In essence, the platform would allow anyone with a project to pitch their idea to the community and potentially receive funding from The DAO. Anyone with DAO tokens could vote on plans, and would then receive rewards if the projects turned a profit. With the financing in place, things were looking up.
The DAO’s Great Start Gone Wrong
However, on June 17, 2016, a hacker found a loophole in the coding that allowed him to drain funds from The DAO. In the first few hours of the attack, 3.6 million ETH were stolen, the equivalent of $70 million at the time. Once the hacker had done the damage he intended, he withdrew the attack.
In this exploit, the attacker was able to “ask” the smart contract (DAO) to give the Ether back multiple times before the smart contract could update its balance. Two main issues made this possible: the fact that when the DAO smart contract was created the coders did not take into account the possibility of a recursive call and the fact that the smart contract first sent the ETH funds and then updated the internal token balance.
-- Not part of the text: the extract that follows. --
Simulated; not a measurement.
{"formula": "HfZr6Bi2", "space_group": "P-62m", "property": "optical response and colour of a metal", "method": {"name": "r²SCAN", "program": "dft", "known_error": "In our tests on 21 metals, its reflectance near 633 nm missed the measured one by 4 percentage points in the median, but by 19 to 28 in copper, TiN and AuAl₂, and in an earlier test by 38 in VN."}, "notes": ["The spectrum is that of independent particles, without local fields or spin–orbit coupling. The free electrons' damping isn't calculated, but taken as 0.1 eV. The transitions between bands are smeared by 0.1 eV, and their lifetimes, which would smooth peaks and dips, are left out.", "A reflectance is a flat surface's at normal incidence, and the colour is that of its mirror reflection in daylight. They and ε are means over polarisations. The film is free-standing and has that mean ε, and the sunlight is AM1.5G. The sphere is far smaller than the wavelength, and a value for a range is a mean over photon energy. The dip is the lowest clear local minimum from 390 to 750 nm, and its place is only rough.", "The lowest plasmon is taken as the first energy at which ε₁ rises through zero with an ε₂ under 2, or under 5 if that zero is sharp. The strongest peak of energy loss can lie far higher. Over 8 eV ε₁ often grazes zero, so the plasmon can be many eV wide, and another zero could have counted. Its energy hasn't been tested against measurement."], "structure": {"cell": {"a": 7.876, "c": 3.99}, "sites": [["Hf", "1a", 0, 0, 0], ["Zr", "3f", 0.4009, 0, 0], ["Zr", "3g", 0.7533, 0, 0.5], ["Bi", "2d", "1/3", "2/3", 0.5]], "relaxed_in": "r²SCAN", "starting_structure": "a calculated one from the Alexandria database"}, "values": {"unscreened_plasma_energy_of_free_electrons_eV": 1.57, "least_unscreened_plasma_energy_over_polarisations_eV": 1.45, "polarisation_of_plasmon_and_onset": "along c", "lowest_plasmon_eV": 16.62, "interband_onset_eV": null, "reflectance_percent": {"450 nm": 46, "550 nm": 53, "633 nm": 58, "650 nm": 59}, "permittivity_at_633_nm": {"ε1": -2.3, "ε2": 23}, "dip_in_reflectance": {"wavelength_nm": 460, "reflectance_percent": 46}, "interband_ε2": {"0.5 eV": 67, "0.75 eV": 55, "1 eV": 40, "1.25 eV": 33, "1.5 eV": 31, "2 eV": 22, "3 eV": 15, "5 eV": 12}, "plasmonic_quality_−ε1/ε2_at_633_nm": 0.1, "colour_CIELAB": {"L*": 78, "a*": 2, "b*": 8, "C*": 8}, "sunlight_absorbed_by_an_opaque_piece_percent": 43, "daylight_through_a_10_nm_film_percent": 24, "width_of_hyperbolic_range_eV": 0.0, "absorption_of_a_small_sphere_in_water_um2_per_um3": {"400 to 700 nm": 15, "700 to 1350 nm": 4.0}, "mean_interband_ε2_from_800_to_2500_nm": 44}, "ground_state": {"method": "r²SCAN", "program": "dft", "energy_above_hull_meV_per_atom": 60, "magnetic_order": "none"}, "notes_on_the_results": {"notes": ["The free electrons' plasma energy is 1.57 eV (1.4 across c and 1.8 along c). The plasmon is given for light polarised along c, where the crystal conducts best. That polarisation's ε₁ first rises through zero at 0.17 eV, but with an ε₂ of 171 that is too damped to count as a plasmon. The lowest zero that is sharp, or has little loss, is the plasmon at 16.62 eV.", "For light polarised along c, the ε₂ of the transitions between bands is already over 1 at 0.3 eV, the lowest energy that is looked at, so no onset is given. A clear window, in which it stays under 1 just above the plasmon, is looked for only where the plasmon lies under 5 eV.", "At 633 nm, by axis, ε is −4.3 + 24i across c and 1.7 + 22i along c. Depending on the polarisation, it reflects 60% across c and 54% along c, a contrast of 6 points.", "The absorption of a small sphere of it in water has no strong, clear peak between 0.5 and 5 eV, but rises to 45 μm² per μm³ by 5 eV. The sphere's plasmon needs ε₁ near −3.5 and a small ε₂.", "From 1.74 eV to 2.54 eV, ε₁ is negative for one polarisation and positive for another, and that is the widest of several such stretches. But to count as hyperbolic it has to be larger in size than ε₂ in both, and no such range is 0.05 eV wide. Within that stretch it comes nearest at 2.31 eV, where ε is −2.2 + 15i across c and 2.6 + 19i along c."]}, "run_times": {"this_property": ["r²SCAN single point with independent-particle optics (9 atoms, 396 k-points, 160 bands, k·p interpolation between the k-points): 2.0 min on 4 vCPUs (AMD EPYC)."]}}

It’s important to understand that this bug did not come from Ethereum itself, but from this one application that was built on Ethereum. The code written for The DAO had multiple flaws, and the recursive call exploit was one of them. Another way to look at this situation is to compare
Ethereum to the Internet and any application based on Ethereum to a website — If a site is not working, it doesn’t mean that the Internet is not working, it merely says that one website has a problem. The hacker stopped draining The DAO for unknown reasons, even though he could have continued to do so. The Ethereum community and team quickly took control of the situation and presented multiple proposals to deal with the exploit.
However, the funds were placed into an account subject to a 28 day holding period so the hacker couldn’t complete his getaway. To refund the lost money, Ethereum hard forked to send the hacked funds to an account available to the original owners. The token owners were given an exchange rate of 1 ETH to 100 DAO tokens, the same rate as the initial offering.
Unsurprisingly, the hack was the beginning of the end for the DAO. The hack itself was contested by many Ethereum users, who argued that the hard fork violated the basic tenets of blockchain technology. To make matters worse, on September 5, 2016, the cryptocurrency exchange Poloniex delisted DAO tokens, with Kraken doing the same in December 2016.
All of these issues pale in comparison to the United States Securities and Exchange Commision (SEC) ruling that was released on July 25, 2017. This report stated:
“Tokens offered and sold by a “virtual” organization known as “The DAO” were securities and therefore subject to the federal securities laws. The Report confirms that issuers of the distributed ledger or blockchain technology-based securities must register offers and sales of such securities unless a valid exemption applies. Those participating in unregistered offerings also may be liable for violations of the securities laws.”
In other words, The DAO’s offering was subject to the same regulatory principles of companies undergoing the initial public offering process. According to the SEC, The DAO violated federal securities laws, along with all of its investors.
The Ongoing Impact of The DAO’s Rise and Fall
Though The DAO project has since folded, its impact is ongoing. Current blockchain development teams continually looked to The DAO’s example for guidance — for what not to do.
First, The DAO teaches a valuable lesson about the importance of establishing secure blockchain platforms. The DAO’s hack was not due to a problem inherent on the Ethereum blockchain; it came from a coding loophole exploited by an intelligent hacker. Had the code been written correctly, the hack could have been avoided.
Second, the SEC’s ruling on The DAO has encouraged blockchain startups to come up with ways of avoiding security registration and federal regulation. One of the ways companies do this is by using the SAFT method. If tokens have legitimate utilitarian value on a blockchain platform,
they violate a component of the Howey case, and therefore cannot be listed as securities or regulated by the SEC.
Without the DAO, who knows what lessons would still need to be taught.